Chef Dalia David: For fried rice, you can literally use anything. In the beginning of quarantine, rice was sold out everywhere and the only rice I could get my hands on was sushi rice. I have fallen in love with sushi rice, so I used it for my fried rice. I like the texture and the chewiness. I cook it very al dente before I make the fried rice because there is extra heat that goes into it when you are making the fried rice.

A: Is using leftover rice or dehydrated rice the same as using al dente rice?

D: That's a great technique as well. If I use dehydrated rice and throw in some brewed tea, it would plump it up. The technique of using dehydrated rice is to add a little bit of water to steam it and then sauté afterward. 

A: Should we add dry leaves or brewed tea?

D: If you add the dry leaf form into the heat with the moisture from the rice and throw in some water, the leaves will unravel a little bit. But I don't think you will get the same type of infusion of flavor if you don't steep it. 

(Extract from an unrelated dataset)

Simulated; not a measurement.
{"material": "amorphous Hf₂Sc₂O₇ on GaN", "family": "amorphous insulators on GaN and silicon carbide", "design": {"channel": "GaN", "host": "Hf", "guest": "Sc", "share": 0.5, "nitrogen": 0}, "what": "one periodic stack of amorphous Hf₂Sc₂O₇ and GaN(0001), with two interfaces", "formula": "Ga120Hf20Sc20H18N120O79", "method": "Quenched from the melt with the learned potential PET-MAD, and partly relaxed in r²SCAN with the channel's inner planes held. The barriers use this stack's line-up, HSE06 edges for the channel, and dielectric-dependent PBE0 edges for the vibrating glass. The channel is two mirrored halves, whose backs are capped with hydrogen and face each other across a gap.", "check_against_measurements": {"summary": "Barriers for holes were compared with 18 photoemission values from three groups, mostly of simple oxides on GaN. A change of insulator within one group's values was 0.63 eV off, against 1.03 eV for predicting no change, but among the metal oxides alone it was hardly better than predicting no change. Barriers for electrons failed the same check (1.6 eV off, no better than no change), and oxynitrides, the interface's own dipole and the other properties are unchecked.", "properties": {"barrier for holes": {"bar": "missed, with an error in a change of 0.63 eV, where 0.5 was allowed and predicting no change gives 1.03", "least_change_taken_as_resolved": "0.65 eV"}}, "failed": {"barrier for electrons": "an error in a change of 1.63 eV, against a bar of 0.50 and 1.60 for predicting no change"}}, "known_limit": "Against 12 measured cases on GaN and SiC, ten of this method's conduction edges were within about 0.8 eV, as often high as low. MgO's was about 3 eV too low, and that of an oxide of Al and Ti 1.5 eV too high. So a change in the barrier for electrons between insulators was no better than predicting none.", "caveats": ["By our own rule, a cell is partly crystallised if its cations' strongest Bragg peak is over half a perfect crystal's. Glassy ones have 0.15 to 0.4 of it, and some lie between.", "The hybrid's gaps of these glasses can miss those of real films by about 2 eV either way. Silica's is 9.9 eV against a measured 8.9 (Afanas'ev and Stesmans, 2000), and MgO's barriers on GaN are 2.3 eV for holes and 0.1 for electrons, against a measured 1.2 and 2.8 (Supardan and colleagues, 2019)."], "against_photoemission": "This very pair wasn't compared. In the check's HfO₂ on GaN, the barrier for holes is 0.31 eV above the median of 2 series of measurements (whose values span 1.3 eV). This design may miss by another amount.", "quench_ps": 13.8, "partly_crystallised": false, "strongest_bragg_peak_of_the_cations": 0.42, "barriers_ev": {"electrons": 1.785, "holes": 1.137}, "r2scan_gap_at_one_k_point_ev": 2.38, "largest_force_left_ev_angstrom": 0.044, "structure_from_learned_potential": {"lattice_angstrom": [[9.567, 5.524, 0.0], [-9.567, 5.524, 0.0], [0.0, 0.0, 44.4]], "sites_fractional": [["Ga", 0.0051, 0.4985, 0.6332], ["Ga", 0.1674, 0.8303, 0.6339], ["Ga", 0.9967, 0.9946, 0.6339], ["Ga", 0.1656, 0.3316, 0.6312], ["Ga", 0.3378, 0.6656, 0.6307], ["Ga", 0.3327, 0.1612, 0.6318], ["Ga", 0.4977, 0.4947, 0.6314], ["Ga", 0.6669, 0.8304, 0.632], ["Ga", 0.498, 0.9984, 0.6314], ["Ga", 0.6695, 0.3348, 0.6304], ["Ga", 0.8373, 0.6646, 0.6314], ["Ga", 0.837, 0.1655, 0.6287], ["N", 0.1695, 0.6668, 0.6181], ["N", 0.3303, 0.9953, 0.6174], ["N", 0.1644, 0.162, 0.6185], ["N", 0.3331, 0.4969, 0.6168], ["N", 0.5027, 0.8344, 0.6172], ["N", 0.499, 0.3292, 0.6174], ["N", 0.6669, 0.6619, 0.6181], ["N", 0.8333, 0.9955, 0.6172], ["N", 0.6672, 0.1653, 0.6172], ["N", 0.8391, 0.4989, 0.6172], ["N", 0.0035, 0.833, 0.618], ["N", 0.0025, 0.3336, 0.6164], ["Ga", 0.1667, 0.667, 0.5739], ["Ga", 0.3323, 0.9989, 0.5735], ["Ga", 0.1658, 0.1655, 0.574], ["Ga", 0.3332, 0.4995, 0.5731], ["Ga", 0.5007, 0.8338, 0.5734], ["Ga", 0.4996, 0.3327, 0.5734], ["Ga", 0.6669, 0.666, 0.5737], ["Ga", 0.8337, 0.9988, 0.5733], ["Ga", 0.6664, 0.1664, 0.5732], ["Ga", 0.8348, 0.5001, 0.5734], ["Ga", 0.0012, 0.8339, 0.574], ["Ga", 0.0008, 0.3344, 0.5729], ["N", 0.0, 0.5, 0.559], ["N", 0.1667, 0.8333, 0.559], ["N", 0.0, 0.0, 0.559], ["N", 0.1667, 0.3333, 0.559], ["N", 0.3333, 0.6667, 0.559], ["N", 0.3333, 0.1667, 0.559], ["N", 0.5, 0.5, 0.559], ["N", 0.6667, 0.8333, 0.559], ["N", 0.5, 0.0, 0.559], ["N", 0.6667, 0.3333, 0.559], ["N", 0.8333, 0.6667, 0.559], ["N", 0.8333, 0.1667, 0.559], ["Ga", 0.0, 0.5, 0.5149], ["Ga", 0.1667, 0.8333, 0.5149], ["Ga", 0.0, 0.0, 0.5149], ["Ga", 0.1667, 0.3333, 0.5149], ["Ga", 0.3333, 0.6667, 0.5149], ["Ga", 0.3333, 0.1667, 0.5149], ["Ga", 0.5, 0.5, 0.5149], ["Ga", 0.6667, 0.8333, 0.5149], ["Ga", 0.5, 0.0, 0.5149], ["Ga", 0.6667, 0.3333, 0.5149], ["Ga", 0.8333, 0.6667, 0.5149], ["Ga", 0.8333, 0.1667, 0.5149], ["N", 0.1667, 0.6667, 0.5005], ["N", 0.3333, 1.0, 0.5005], ["N", 0.1667, 0.1667, 0.5005], ["N", 0.3333, 0.5, 0.5005], ["N", 0.5, 0.8333, 0.5005], ["N", 0.5, 0.3333, 0.5005], ["N", 0.6667, 0.6667, 0.5005], ["N", 0.8333, 1.0, 0.5005], ["N", 0.6667, 0.1667, 0.5005], ["N", 0.8333, 0.5, 0.5005], ["N", 0.0, 0.8333, 0.5005], ["N", 1.0, 0.3333, 0.5005], ["Ga", 0.1667, 0.6667, 0.4564], ["Ga", 0.3333, 1.0, 0.4564], ["Ga", 0.1667, 0.1667, 0.4564], ["Ga", 0.3333, 0.5, 0.4564], ["Ga", 0.5, 0.8333, 0.4564], ["Ga", 0.5, 0.3333, 0.4564], ["Ga", 0.6667, 0.6667, 0.4564], ["Ga", 0.8333, 1.0, 0.4564], ["Ga", 0.6667, 0.1667, 0.4564], ["Ga", 0.8333, 0.5, 0.4564], ["Ga", 0.0, 0.8333, 0.4564], ["Ga", 1.0, 0.3333, 0.4564], ["N", 0.0, 0.5, 0.442], ["N", 0.1667, 0.8333, 0.442], ["N", 0.0, 0.0, 0.442], ["N", 0.1667, 0.3333, 0.442], ["N", 0.3333, 0.6667, 0.442], ["N", 0.3333, 0.1667, 0.442], ["N", 0.5, 0.5, 0.442], ["N", 0.6667, 0.8333, 0.442], ["N", 0.5, 0.0, 0.442], ["N", 0.6667, 0.3333, 0.442], ["N", 0.8333, 0.6667, 0.442], ["N", 0.8333, 0.1667, 0.442], ["Ga", 0.0, 0.5, 0.3979], ["Ga", 0.1667, 0.8333, 0.3979], ["Ga", 0.0, 0.0, 0.3979], ["Ga", 0.1667, 0.3333, 0.3979], ["Ga", 0.3333, 0.6667, 0.3979], ["Ga", 0.3333, 0.1667, 0.3979], ["Ga", 0.5, 0.5, 0.3979], ["Ga", 0.6667, 0.8333, 0.3979], ["Ga", 0.5, 0.0, 0.3979], ["Ga", 0.6667, 0.3333, 0.3979], ["Ga", 0.8333, 0.6667, 0.3979], ["Ga", 0.8333, 0.1667, 0.3979], ["N", 0.1667, 0.6667, 0.3835], ["N", 0.3333, 1.0, 0.3835], ["N", 0.1667, 0.1667, 0.3835], ["N", 0.3333, 0.5, 0.3835], ["N", 0.5, 0.8333, 0.3835], ["N", 0.5, 0.3333, 0.3835], ["N", 0.6667, 0.6667, 0.3835], ["N", 0.8333, 1.0, 0.3835], ["N", 0.6667, 0.1667, 0.3835], ["N", 0.8333, 0.5, 0.3835], ["N", 0.0, 0.8333, 0.3835], ["N", 1.0, 0.3333, 0.3835], ["H", 0.3333, 1.0, 0.3606], ["H", 0.1667, 0.1667, 0.3606], ["H", 0.3333, 0.5, 0.3606], ["H", 0.5, 0.8333, 0.3606], ["H", 0.6667, 0.6667, 0.3606], ["H", 0.6667, 0.1667, 0.3606], ["H", 0.8333, 0.5, 0.3606], ["H", 0.0, 0.8333, 0.3606], ["H", 1.0, 0.3333, 0.3606], ["Ga", 0.0053, 0.5034, 0.001], ["Ga", 0.1705, 0.8362, 0.0021], ["Ga", 0.0077, 0.007, 0.9985], ["Ga", 0.174, 0.3365, 0.0001], ["Ga", 0.3394, 0.6706, 0.0014], ["Ga", 0.3385, 0.168, 0.0002], ["Ga", 0.505, 0.5026, 0.9986], ["Ga", 0.672, 0.8371, 0.001], ["Ga", 0.5058, 0.0043, 0.0001], ["Ga", 0.6733, 0.3358, 0.999], ["Ga", 0.8364, 0.6703, 0.0004], ["Ga", 0.84, 0.1713, 0.999], ["N", 0.171, 0.669, 0.015], ["N", 0.3373, 0.0024, 0.0153], ["N", 0.1722, 0.17, 0.0142], ["N", 0.3396, 0.5022, 0.0146], ["N", 0.5054, 0.8378, 0.0147], ["N", 0.5057, 0.3357, 0.0132], ["N", 0.6699, 0.6683, 0.0148], ["N", 0.8398, 0.005, 0.0138], ["N", 0.6728, 0.1707, 0.0142], ["N", 0.8385, 0.504, 0.0143], ["N", 0.0028, 0.8379, 0.0142], ["N", 0.0075, 0.3378, 0.0144], ["Ga", 0.1672, 0.6667, 0.0589], ["Ga", 0.3342, 0.0007, 0.0588], ["Ga", 0.1672, 0.1668, 0.0583], ["Ga", 0.3344, 0.4999, 0.0584], ["Ga", 0.5009, 0.8343, 0.0586], ["Ga", 0.501, 0.3339, 0.0578], ["Ga", 0.6667, 0.6664, 0.0585], ["Ga", 0.8346, 0.0011, 0.058], ["Ga", 0.6676, 0.1674, 0.0581], ["Ga", 0.8337, 0.5004, 0.0584], ["Ga", 0.0, 0.8342, 0.0584], ["Ga", 0.001, 0.3336, 0.0583], ["N", 0.0, 0.5, 0.0729], ["N", 0.1667, 0.8333, 0.0729], ["N", 0.0, 0.0, 0.0729], ["N", 0.1667, 0.3333, 0.0729], ["N", 0.3333, 0.6667, 0.0729], ["N", 0.3333, 0.1667, 0.0729], ["N", 0.5, 0.5, 0.0729], ["N", 0.6667, 0.8333, 0.0729], ["N", 0.5, 0.0, 0.0729], ["N", 0.6667, 0.3333, 0.0729], ["N", 0.8333, 0.6667, 0.0729], ["N", 0.8333, 0.1667, 0.0729], ["Ga", 0.0, 0.5, 0.117], ["Ga", 0.1667, 0.8333, 0.117], ["Ga", 0.0, 0.0, 0.117], ["Ga", 0.1667, 0.3333, 0.117], ["Ga", 0.3333, 0.6667, 0.117], ["Ga", 0.3333, 0.1667, 0.117], ["Ga", 0.5, 0.5, 0.117], ["Ga", 0.6667, 0.8333, 0.117], ["Ga", 0.5, 0.0, 0.117], ["Ga", 0.6667, 0.3333, 0.117], ["Ga", 0.8333, 0.6667, 0.117], ["Ga", 0.8333, 0.1667, 0.117], ["N", 0.1667, 0.6667, 0.1314], ["N", 0.3333, 1.0, 0.1314], ["N", 0.1667, 0.1667, 0.1314], ["N", 0.3333, 0.5, 0.1314], ["N", 0.5, 0.8333, 0.1314], ["N", 0.5, 0.3333, 0.1314], ["N", 0.6667, 0.6667, 0.1314], ["N", 0.8333, 1.0, 0.1314], ["N", 0.6667, 0.1667, 0.1314], ["N", 0.8333, 0.5, 0.1314], ["N", 0.0, 0.8333, 0.1314], ["N", 1.0, 0.3333, 0.1314], ["Ga", 0.1667, 0.6667, 0.1755], ["Ga", 0.3333, 1.0, 0.1755], ["Ga", 0.1667, 0.1667, 0.1755], ["Ga", 0.3333, 0.5, 0.1755], ["Ga", 0.5, 0.8333, 0.1755], ["Ga", 0.5, 0.3333, 0.1755], ["Ga", 0.6667, 0.6667, 0.1755], ["Ga", 0.8333, 1.0, 0.1755], ["Ga", 0.6667, 0.1667, 0.1755], ["Ga", 0.8333, 0.5, 0.1755], ["Ga", 0.0, 0.8333, 0.1755], ["Ga", 1.0, 0.3333, 0.1755], ["N", 0.0, 0.5, 0.1899], ["N", 0.1667, 0.8333, 0.1899], ["N", 0.0, 0.0, 0.1899], ["N", 0.1667, 0.3333, 0.1899], ["N", 0.3333, 0.6667, 0.1899], ["N", 0.3333, 0.1667, 0.1899], ["N", 0.5, 0.5, 0.1899], ["N", 0.6667, 0.8333, 0.1899], ["N", 0.5, 0.0, 0.1899], ["N", 0.6667, 0.3333, 0.1899], ["N", 0.8333, 0.6667, 0.1899], ["N", 0.8333, 0.1667, 0.1899], ["Ga", 0.0, 0.5, 0.234], ["Ga", 0.1667, 0.8333, 0.234], ["Ga", 0.0, 0.0, 0.234], ["Ga", 0.1667, 0.3333, 0.234], ["Ga", 0.3333, 0.6667, 0.234], ["Ga", 0.3333, 0.1667, 0.234], ["Ga", 0.5, 0.5, 0.234], ["Ga", 0.6667, 0.8333, 0.234], ["Ga", 0.5, 0.0, 0.234], ["Ga", 0.6667, 0.3333, 0.234], ["Ga", 0.8333, 0.6667, 0.234], ["Ga", 0.8333, 0.1667, 0.234], ["N", 0.1667, 0.6667, 0.2484], ["N", 0.3333, 1.0, 0.2484], ["N", 0.1667, 0.1667, 0.2484], ["N", 0.3333, 0.5, 0.2484], ["N", 0.5, 0.8333, 0.2484], ["N", 0.5, 0.3333, 0.2484], ["N", 0.6667, 0.6667, 0.2484], ["N", 0.8333, 1.0, 0.2484], ["N", 0.6667, 0.1667, 0.2484], ["N", 0.8333, 0.5, 0.2484], ["N", 0.0, 0.8333, 0.2484], ["N", 1.0, 0.3333, 0.2484], ["H", 0.3333, 1.0, 0.2714], ["H", 0.1667, 0.1667, 0.2714], ["H", 0.3333, 0.5, 0.2714], ["H", 0.5, 0.8333, 0.2714], ["H", 0.6667, 0.6667, 0.2714], ["H", 0.6667, 0.1667, 0.2714], ["H", 0.8333, 0.5, 0.2714], ["H", 0.0, 0.8333, 0.2714], ["H", 1.0, 0.3333, 0.2714], ["O", 0.6465, 0.3688, 0.8525], ["Hf", 0.9869, 0.8229, 0.7035], ["O", 0.5473, 0.1048, 0.727], ["Hf", 0.5696, 0.1789, 0.8804], ["O", 0.8884, 0.341, 0.8402], ["O", 0.7471, 0.1489, 0.7915], ["O", 0.6219, 0.8102, 0.7904], ["O", 0.7705, 0.0013, 0.846], ["O", 0.5344, 0.2299, 0.7871], ["O", 0.3308, 0.3556, 0.8973], ["O", 0.3575, 0.6683, 0.6721], ["O", 0.3319, 0.416, 0.8382], ["O", 0.8832, 0.7693, 0.7878], ["O", 0.972, 0.8135, 0.9074], ["Sc", 0.4945, 0.6176, 0.8142], ["O", 0.858, 0.207, 0.9588], ["O", 0.6285, 0.3791, 0.7346], ["Sc", 0.804, 0.9671, 0.7045], ["O", 0.4145, 0.452, 0.7296], ["Hf", 0.0436, 0.8212, 0.8112], ["O", 0.6796, 0.8291, 0.9594], ["O", 0.0537, 0.2375, 0.8445], ["O", 0.674, 0.6769, 0.9105], ["O", 0.0256, 0.4076, 0.9008], ["O", 0.7478, 0.1985, 0.8967], ["Sc", 0.7324, 0.7503, 0.762], ["Hf", 0.9487, 0.2395, 0.8058], ["O", 0.0192, 0.1161, 0.7897], ["O", 0.067, 0.4032, 0.7818], ["Sc", 0.9966, 0.5376, 0.7623], ["O", 0.6279, 0.8306, 0.731], ["O", 0.3432, 0.6245, 0.7859], ["Hf", 0.1323, 0.0927, 0.755], ["O", 0.5225, 0.515, 0.957], ["O", 0.5362, 0.8162, 0.9003], ["O", 0.8177, 0.4182, 0.7812], ["Sc", 0.709, 0.3075, 0.8178], ["O", 0.3144, 0.5842, 0.9029], ["O", 0.3657, 0.6405, 0.7271], ["Hf", 0.3304, 0.9859, 0.9372], ["O", 0.0638, 0.1958, 0.9007], ["O", 0.1307, 0.2513, 0.7272], ["O", 0.3225, 0.8398, 0.7262], ["O", 0.1794, 0.7556, 0.903], ["O", 0.3266, 0.1554, 0.674], ["O", 0.4943, 0.0263, 0.6723], ["Sc", 0.1933, 0.1828, 0.8232], ["Hf", 0.354, 0.7683, 0.8809], ["Hf", 0.125, 0.8875, 0.8764], ["O", 0.4915, 0.0128, 0.9595], ["O", 0.8637, 0.659, 0.672], ["Hf", 0.2158, 0.6654, 0.7], ["O", 0.7064, 0.6478, 0.7185], ["O", 0.991, 0.6997, 0.8497], ["O", 0.1121, 0.4943, 0.7288], ["O", 0.3421,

I am not sure if you've ever used tamarind, but if you get fresh tamarind, it is dry and caked into a square. Fresh in that it's not coming from a pot but it's the square cake you get.It's a semi-dried form. It's sort of chewy and pliable. When you take that and put in hot water, tamarind unravels and gets soft and you get the real essence of tamarind.

So the point here is to get the essence of tea. That's why you steep it just a little. You can do it while you are cooking. You can leave it for 2 minutes. You just want it to be alive so that when you throw it into the rice, it's got a bit of oomph to it. 

You can use dry but I don't think the flavor will come out as strong.

A: Why are we adding sugar or a type of sweetener to the fried rice?

D: It's for the balance. You don’t want the food to just be salty. You want there to be a dash of sweetness. For instance, when you have a chocolate cake, there always a dash of sea salt in the ingredient list to balance the sweetness. So in this case, you want to balance the salt. 

Balance is important in cooking because otherwise one flavor will overpower the other. It's good to use different ingredients to combat that. 

Think of the spices are flavors you are using as a color wheel. Say you are using soy sauce. Across from it is sweetness to balance the strong salt and umami.